Your objective –
According to the text on life stories below, at which university is Dan McAdams a professor of psychology? Please answer in one sentence.

==== Document segment ====

As we embark on the new year, here’s a little piece on the narratives of our lives…

 

 

“So when people drop the cheesy pick-up line “What’s your story?” at a bar, like a man who nicks his carotid artery while shaving, they’ve accidentally hit upon something vital.”

 

From The Atlantic,

 

Life’s Stories
How you arrange the plot points of your life into a narrative can shape who you are—and is a fundamental part of being human.

by Julie Beck

 

“In Paul Murray’s novel Skippy Dies, there’s a point where the main character, Howard, has an existential crisis.“‘It’s just not how I expected my life would be,'” he says.

 

“‘What did you expect?’” a friend responds.

 

“Howard ponders this. ‘I suppose—this sounds stupid, but I suppose I thought there’d be more of a narrative arc.’”

 

But it’s not stupid at all. Though perhaps the facts of someone’s life, presented end to end, wouldn’t much resemble a narrative to the outside observer, the way people choose to tell the stories of their lives, to others and—crucially—to themselves, almost always does have a narrative arc. In telling the story of how you became who you are, and of who you’re on your way to becoming, the story itself becomes a part of who you are.

 

“Life stories do not simply reflect personality. They are personality, or more accurately, they are important parts of personality, along with other parts, like dispositional traits, goals, and values,” writes Dan McAdams, a professor of psychology at Northwestern University, along with Erika Manczak, in a chapter for the APA Handbook of Personality and Social Psychology.

 

In the realm of narrative psychology, a person’s life story is not a Wikipedia biography of the facts and events of a life, but rather the way a person integrates those facts and events internally—picks them apart and weaves them back together to make meaning. This narrative becomes a form of identity, in which the things someone chooses to include in the story, and the way she tells it, can both reflect and shape who she is.  A life story doesn’t just say what happened, it says why it was important, what it means for who the person is, for who they’ll become, and for what happens next…”

 

For the rest, click here.

==== Records shown ====

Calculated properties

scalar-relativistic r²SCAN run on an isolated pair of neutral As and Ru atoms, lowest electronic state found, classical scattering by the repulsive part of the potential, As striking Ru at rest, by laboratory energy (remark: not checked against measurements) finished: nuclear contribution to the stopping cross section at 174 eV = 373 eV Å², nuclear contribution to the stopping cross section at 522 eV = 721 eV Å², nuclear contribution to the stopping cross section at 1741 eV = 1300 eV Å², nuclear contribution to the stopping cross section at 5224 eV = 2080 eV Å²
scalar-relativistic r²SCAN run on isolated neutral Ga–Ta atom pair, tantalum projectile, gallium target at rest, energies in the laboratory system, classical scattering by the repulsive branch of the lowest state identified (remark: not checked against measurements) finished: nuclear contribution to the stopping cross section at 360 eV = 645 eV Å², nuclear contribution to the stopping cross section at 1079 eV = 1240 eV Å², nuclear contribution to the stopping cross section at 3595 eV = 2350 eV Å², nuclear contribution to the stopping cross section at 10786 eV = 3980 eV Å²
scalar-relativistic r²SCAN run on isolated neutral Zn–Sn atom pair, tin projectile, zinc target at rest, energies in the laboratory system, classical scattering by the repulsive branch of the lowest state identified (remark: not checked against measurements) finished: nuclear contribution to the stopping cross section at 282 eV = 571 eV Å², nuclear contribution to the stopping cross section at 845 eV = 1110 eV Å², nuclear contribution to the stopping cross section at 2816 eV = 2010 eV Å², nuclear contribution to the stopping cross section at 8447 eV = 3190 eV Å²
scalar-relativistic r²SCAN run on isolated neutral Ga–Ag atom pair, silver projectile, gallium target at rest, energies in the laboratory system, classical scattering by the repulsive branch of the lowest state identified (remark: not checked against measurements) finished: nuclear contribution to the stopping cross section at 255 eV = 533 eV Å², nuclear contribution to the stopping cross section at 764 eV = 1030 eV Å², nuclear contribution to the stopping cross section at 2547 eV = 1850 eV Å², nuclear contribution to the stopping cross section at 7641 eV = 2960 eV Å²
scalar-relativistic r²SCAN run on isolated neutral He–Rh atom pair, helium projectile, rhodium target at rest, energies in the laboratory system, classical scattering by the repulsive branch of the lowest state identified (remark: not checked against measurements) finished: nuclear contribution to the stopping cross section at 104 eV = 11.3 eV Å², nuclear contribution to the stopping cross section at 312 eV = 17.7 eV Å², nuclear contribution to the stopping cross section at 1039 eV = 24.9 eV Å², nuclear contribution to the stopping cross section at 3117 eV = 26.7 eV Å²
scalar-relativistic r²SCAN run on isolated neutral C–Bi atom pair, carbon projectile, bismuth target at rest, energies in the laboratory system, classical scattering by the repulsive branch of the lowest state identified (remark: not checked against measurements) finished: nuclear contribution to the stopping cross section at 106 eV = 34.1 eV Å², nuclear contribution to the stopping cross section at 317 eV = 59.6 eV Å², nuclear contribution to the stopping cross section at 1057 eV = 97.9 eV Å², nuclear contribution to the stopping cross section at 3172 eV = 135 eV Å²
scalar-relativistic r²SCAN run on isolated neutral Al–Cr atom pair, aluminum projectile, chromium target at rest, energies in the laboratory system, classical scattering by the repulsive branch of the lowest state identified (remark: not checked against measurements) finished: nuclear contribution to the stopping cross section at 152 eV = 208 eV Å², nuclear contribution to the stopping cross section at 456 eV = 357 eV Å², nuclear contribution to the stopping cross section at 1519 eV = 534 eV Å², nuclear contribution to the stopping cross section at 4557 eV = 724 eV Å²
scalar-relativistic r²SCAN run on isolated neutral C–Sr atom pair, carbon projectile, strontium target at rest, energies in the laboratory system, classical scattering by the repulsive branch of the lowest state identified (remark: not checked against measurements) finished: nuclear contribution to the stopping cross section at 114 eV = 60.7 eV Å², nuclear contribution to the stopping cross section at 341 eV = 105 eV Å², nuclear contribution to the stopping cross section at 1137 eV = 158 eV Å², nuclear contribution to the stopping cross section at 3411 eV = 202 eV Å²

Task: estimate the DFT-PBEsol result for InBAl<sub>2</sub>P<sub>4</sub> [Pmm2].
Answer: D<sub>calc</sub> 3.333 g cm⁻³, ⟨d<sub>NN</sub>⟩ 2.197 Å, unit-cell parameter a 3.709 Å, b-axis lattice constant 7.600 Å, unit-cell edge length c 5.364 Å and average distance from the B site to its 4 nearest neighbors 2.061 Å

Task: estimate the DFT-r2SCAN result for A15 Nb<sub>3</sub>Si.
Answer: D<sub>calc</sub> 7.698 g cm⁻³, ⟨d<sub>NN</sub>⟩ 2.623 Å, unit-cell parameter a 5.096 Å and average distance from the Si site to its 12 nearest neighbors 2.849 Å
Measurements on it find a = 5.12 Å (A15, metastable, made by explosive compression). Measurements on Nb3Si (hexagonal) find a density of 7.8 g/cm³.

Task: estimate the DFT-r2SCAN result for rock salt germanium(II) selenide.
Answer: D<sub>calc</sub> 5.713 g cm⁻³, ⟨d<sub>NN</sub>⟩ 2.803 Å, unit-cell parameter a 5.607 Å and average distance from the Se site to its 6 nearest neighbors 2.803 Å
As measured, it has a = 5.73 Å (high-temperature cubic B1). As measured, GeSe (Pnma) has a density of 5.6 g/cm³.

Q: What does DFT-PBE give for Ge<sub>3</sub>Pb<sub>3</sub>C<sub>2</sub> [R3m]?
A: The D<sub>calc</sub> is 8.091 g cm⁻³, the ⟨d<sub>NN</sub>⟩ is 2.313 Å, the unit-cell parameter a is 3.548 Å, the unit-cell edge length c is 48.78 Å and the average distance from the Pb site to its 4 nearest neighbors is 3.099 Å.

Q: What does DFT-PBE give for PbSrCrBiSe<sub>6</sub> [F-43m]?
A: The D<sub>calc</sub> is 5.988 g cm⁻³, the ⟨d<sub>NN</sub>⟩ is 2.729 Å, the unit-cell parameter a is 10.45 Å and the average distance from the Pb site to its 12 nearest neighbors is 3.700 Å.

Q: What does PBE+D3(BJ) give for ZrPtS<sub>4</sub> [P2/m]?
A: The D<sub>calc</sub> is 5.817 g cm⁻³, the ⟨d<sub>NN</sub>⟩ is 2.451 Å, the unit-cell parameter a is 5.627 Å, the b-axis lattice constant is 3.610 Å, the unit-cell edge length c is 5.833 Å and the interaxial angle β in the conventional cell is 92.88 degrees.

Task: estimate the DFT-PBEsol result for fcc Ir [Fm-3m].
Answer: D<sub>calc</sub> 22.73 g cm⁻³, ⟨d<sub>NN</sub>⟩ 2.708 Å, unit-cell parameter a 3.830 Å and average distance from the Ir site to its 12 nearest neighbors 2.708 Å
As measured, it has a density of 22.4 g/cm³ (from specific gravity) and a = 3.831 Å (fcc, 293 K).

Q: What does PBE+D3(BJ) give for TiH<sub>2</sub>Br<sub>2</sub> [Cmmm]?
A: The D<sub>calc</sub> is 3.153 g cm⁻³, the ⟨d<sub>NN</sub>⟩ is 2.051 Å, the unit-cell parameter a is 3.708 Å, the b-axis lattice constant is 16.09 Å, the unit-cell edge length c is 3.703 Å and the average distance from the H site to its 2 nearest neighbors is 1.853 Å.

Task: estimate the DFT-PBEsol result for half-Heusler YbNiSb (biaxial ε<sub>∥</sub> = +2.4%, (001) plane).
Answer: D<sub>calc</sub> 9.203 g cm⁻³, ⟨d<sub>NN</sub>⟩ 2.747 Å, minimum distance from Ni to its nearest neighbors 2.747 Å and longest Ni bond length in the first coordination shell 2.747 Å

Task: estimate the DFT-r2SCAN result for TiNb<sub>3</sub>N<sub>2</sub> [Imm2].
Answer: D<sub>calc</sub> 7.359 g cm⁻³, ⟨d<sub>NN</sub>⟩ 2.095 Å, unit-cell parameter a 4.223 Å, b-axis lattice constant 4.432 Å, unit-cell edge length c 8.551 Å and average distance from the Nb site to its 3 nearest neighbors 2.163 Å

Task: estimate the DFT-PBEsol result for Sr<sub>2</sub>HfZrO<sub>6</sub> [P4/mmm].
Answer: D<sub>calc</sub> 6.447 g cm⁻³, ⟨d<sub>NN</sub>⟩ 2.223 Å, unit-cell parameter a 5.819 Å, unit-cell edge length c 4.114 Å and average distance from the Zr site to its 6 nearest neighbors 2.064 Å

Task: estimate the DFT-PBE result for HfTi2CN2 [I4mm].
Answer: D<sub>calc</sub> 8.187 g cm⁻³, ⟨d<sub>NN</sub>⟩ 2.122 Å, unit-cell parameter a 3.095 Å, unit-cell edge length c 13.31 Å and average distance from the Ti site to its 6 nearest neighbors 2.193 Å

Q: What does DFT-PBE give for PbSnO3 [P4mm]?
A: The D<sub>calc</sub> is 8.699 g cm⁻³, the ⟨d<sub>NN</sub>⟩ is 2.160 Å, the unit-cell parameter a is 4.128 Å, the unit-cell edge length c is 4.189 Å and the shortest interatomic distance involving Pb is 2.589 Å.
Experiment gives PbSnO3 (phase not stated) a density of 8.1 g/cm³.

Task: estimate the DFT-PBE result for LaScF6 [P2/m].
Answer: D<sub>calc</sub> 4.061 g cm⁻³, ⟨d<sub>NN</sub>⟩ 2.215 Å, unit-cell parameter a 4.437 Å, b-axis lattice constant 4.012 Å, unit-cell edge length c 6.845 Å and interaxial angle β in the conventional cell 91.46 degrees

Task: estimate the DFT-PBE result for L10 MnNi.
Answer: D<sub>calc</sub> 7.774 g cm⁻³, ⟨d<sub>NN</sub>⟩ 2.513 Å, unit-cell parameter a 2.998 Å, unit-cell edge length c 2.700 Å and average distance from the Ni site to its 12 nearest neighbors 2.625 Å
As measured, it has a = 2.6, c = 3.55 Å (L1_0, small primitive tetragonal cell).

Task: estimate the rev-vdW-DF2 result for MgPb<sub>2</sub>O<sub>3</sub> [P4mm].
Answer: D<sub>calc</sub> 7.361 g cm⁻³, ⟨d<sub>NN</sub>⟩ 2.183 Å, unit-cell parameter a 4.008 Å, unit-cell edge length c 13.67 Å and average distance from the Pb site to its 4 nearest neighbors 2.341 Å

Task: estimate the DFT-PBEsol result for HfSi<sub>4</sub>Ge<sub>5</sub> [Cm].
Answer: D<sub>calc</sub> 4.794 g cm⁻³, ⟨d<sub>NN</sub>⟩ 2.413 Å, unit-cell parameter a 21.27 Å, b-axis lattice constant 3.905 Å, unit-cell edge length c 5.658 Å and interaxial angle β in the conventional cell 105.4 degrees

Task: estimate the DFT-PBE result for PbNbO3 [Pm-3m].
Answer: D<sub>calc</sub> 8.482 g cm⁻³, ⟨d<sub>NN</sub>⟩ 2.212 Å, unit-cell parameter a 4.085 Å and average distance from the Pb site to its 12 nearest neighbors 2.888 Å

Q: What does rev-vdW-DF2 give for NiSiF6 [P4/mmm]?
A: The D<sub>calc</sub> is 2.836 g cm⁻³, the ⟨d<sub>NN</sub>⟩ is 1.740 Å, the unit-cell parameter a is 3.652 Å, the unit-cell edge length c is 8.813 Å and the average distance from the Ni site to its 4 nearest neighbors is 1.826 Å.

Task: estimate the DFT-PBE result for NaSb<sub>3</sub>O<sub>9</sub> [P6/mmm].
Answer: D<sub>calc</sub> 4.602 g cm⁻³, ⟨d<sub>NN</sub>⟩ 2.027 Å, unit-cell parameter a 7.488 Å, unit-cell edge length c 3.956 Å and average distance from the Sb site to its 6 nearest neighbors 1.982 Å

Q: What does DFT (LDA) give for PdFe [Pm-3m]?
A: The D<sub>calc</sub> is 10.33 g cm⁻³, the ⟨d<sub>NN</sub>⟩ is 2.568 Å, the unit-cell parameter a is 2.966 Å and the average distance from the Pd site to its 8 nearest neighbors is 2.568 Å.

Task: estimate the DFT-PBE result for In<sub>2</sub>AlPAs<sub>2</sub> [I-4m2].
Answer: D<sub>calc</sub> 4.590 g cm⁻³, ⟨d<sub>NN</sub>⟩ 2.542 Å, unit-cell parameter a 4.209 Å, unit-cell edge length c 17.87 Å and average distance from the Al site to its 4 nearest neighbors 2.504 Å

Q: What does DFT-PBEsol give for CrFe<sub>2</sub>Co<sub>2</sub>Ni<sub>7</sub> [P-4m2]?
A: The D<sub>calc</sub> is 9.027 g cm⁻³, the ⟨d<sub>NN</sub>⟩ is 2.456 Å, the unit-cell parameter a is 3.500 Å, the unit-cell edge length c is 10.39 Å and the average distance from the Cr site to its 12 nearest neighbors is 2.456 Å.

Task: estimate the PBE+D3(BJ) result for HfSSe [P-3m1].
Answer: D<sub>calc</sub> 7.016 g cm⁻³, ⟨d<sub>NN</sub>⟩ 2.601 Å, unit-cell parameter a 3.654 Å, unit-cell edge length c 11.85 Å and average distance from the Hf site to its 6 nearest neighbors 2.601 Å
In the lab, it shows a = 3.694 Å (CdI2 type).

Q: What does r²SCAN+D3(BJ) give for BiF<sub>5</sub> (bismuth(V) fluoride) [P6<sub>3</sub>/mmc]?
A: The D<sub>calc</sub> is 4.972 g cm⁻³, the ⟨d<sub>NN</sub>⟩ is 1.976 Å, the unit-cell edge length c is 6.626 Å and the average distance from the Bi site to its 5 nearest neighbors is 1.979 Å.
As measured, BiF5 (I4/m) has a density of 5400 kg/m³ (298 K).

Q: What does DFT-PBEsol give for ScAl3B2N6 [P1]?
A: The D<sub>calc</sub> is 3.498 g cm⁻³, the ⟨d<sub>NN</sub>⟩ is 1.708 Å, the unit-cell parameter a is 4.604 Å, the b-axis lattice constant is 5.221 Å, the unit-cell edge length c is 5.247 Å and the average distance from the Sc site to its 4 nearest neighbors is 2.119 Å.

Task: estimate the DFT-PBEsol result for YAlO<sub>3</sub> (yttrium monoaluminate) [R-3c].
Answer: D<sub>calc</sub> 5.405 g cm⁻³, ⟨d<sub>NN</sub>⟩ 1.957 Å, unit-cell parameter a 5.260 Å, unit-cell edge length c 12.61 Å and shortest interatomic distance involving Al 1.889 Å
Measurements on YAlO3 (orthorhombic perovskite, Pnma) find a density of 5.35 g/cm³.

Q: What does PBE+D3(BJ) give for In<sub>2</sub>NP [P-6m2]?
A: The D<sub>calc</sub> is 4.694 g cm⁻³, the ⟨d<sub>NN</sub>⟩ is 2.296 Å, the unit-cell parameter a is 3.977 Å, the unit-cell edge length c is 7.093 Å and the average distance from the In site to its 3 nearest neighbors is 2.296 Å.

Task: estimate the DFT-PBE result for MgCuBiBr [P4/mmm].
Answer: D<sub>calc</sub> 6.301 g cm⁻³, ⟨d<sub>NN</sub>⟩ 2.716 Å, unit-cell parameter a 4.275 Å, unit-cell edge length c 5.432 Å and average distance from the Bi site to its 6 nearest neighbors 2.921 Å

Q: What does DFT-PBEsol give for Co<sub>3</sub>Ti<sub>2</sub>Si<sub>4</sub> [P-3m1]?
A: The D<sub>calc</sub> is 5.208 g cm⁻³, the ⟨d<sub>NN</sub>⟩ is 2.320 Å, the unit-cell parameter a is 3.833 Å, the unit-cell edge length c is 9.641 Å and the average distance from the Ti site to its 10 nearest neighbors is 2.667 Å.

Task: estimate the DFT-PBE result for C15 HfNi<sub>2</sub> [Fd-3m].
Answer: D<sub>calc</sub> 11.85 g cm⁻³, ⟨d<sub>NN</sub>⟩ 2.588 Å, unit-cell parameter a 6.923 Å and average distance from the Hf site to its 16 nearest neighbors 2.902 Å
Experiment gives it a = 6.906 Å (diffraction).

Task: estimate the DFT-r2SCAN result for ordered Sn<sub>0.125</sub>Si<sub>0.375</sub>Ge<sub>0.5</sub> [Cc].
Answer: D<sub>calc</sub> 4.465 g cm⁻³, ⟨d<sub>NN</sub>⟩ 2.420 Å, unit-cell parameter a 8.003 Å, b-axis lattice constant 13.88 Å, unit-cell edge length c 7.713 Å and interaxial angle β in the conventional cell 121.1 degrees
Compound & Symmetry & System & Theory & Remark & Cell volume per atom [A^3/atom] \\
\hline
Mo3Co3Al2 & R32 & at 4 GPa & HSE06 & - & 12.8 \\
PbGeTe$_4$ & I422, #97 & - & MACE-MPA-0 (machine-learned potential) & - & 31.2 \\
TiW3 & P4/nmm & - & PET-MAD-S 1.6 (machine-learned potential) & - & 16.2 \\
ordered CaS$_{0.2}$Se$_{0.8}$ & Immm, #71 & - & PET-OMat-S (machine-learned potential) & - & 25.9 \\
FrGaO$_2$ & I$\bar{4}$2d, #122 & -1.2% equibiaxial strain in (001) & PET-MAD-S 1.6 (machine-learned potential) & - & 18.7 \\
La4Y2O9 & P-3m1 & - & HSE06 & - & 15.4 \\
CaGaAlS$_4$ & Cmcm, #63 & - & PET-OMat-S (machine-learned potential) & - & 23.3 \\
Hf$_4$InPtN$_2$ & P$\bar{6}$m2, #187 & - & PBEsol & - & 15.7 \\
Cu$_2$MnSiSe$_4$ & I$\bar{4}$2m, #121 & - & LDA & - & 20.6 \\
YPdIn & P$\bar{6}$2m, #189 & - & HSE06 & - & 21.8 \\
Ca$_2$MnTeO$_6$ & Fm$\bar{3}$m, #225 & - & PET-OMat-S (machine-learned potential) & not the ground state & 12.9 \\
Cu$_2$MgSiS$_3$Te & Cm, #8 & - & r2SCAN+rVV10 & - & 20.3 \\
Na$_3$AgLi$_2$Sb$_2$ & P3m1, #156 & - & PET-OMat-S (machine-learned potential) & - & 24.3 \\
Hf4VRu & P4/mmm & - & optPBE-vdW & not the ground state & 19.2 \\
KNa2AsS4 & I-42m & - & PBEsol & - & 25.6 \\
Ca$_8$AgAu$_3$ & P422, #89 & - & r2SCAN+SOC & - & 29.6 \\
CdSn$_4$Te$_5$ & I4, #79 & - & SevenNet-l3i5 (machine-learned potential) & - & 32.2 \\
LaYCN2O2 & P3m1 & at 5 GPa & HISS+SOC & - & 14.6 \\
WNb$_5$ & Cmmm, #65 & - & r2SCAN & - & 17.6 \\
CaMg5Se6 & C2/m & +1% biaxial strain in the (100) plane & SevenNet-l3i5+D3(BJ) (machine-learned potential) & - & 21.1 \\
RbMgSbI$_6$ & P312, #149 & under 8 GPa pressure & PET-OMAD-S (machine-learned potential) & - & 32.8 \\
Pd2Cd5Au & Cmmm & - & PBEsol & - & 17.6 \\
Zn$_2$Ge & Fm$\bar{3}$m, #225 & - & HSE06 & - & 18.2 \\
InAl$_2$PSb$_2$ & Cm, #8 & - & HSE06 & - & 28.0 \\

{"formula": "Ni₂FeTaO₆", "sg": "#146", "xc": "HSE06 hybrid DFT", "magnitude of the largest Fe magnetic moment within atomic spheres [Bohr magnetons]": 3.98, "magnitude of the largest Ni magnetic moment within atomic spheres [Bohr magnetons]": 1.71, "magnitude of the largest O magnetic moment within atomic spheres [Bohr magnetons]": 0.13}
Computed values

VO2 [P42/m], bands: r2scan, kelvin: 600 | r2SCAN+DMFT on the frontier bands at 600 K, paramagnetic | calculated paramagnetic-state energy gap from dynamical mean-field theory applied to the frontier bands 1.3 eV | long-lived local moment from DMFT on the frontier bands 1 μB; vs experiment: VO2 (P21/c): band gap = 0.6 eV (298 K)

====

Your response –
Dan McAdams is a professor of psychology at Northwestern University.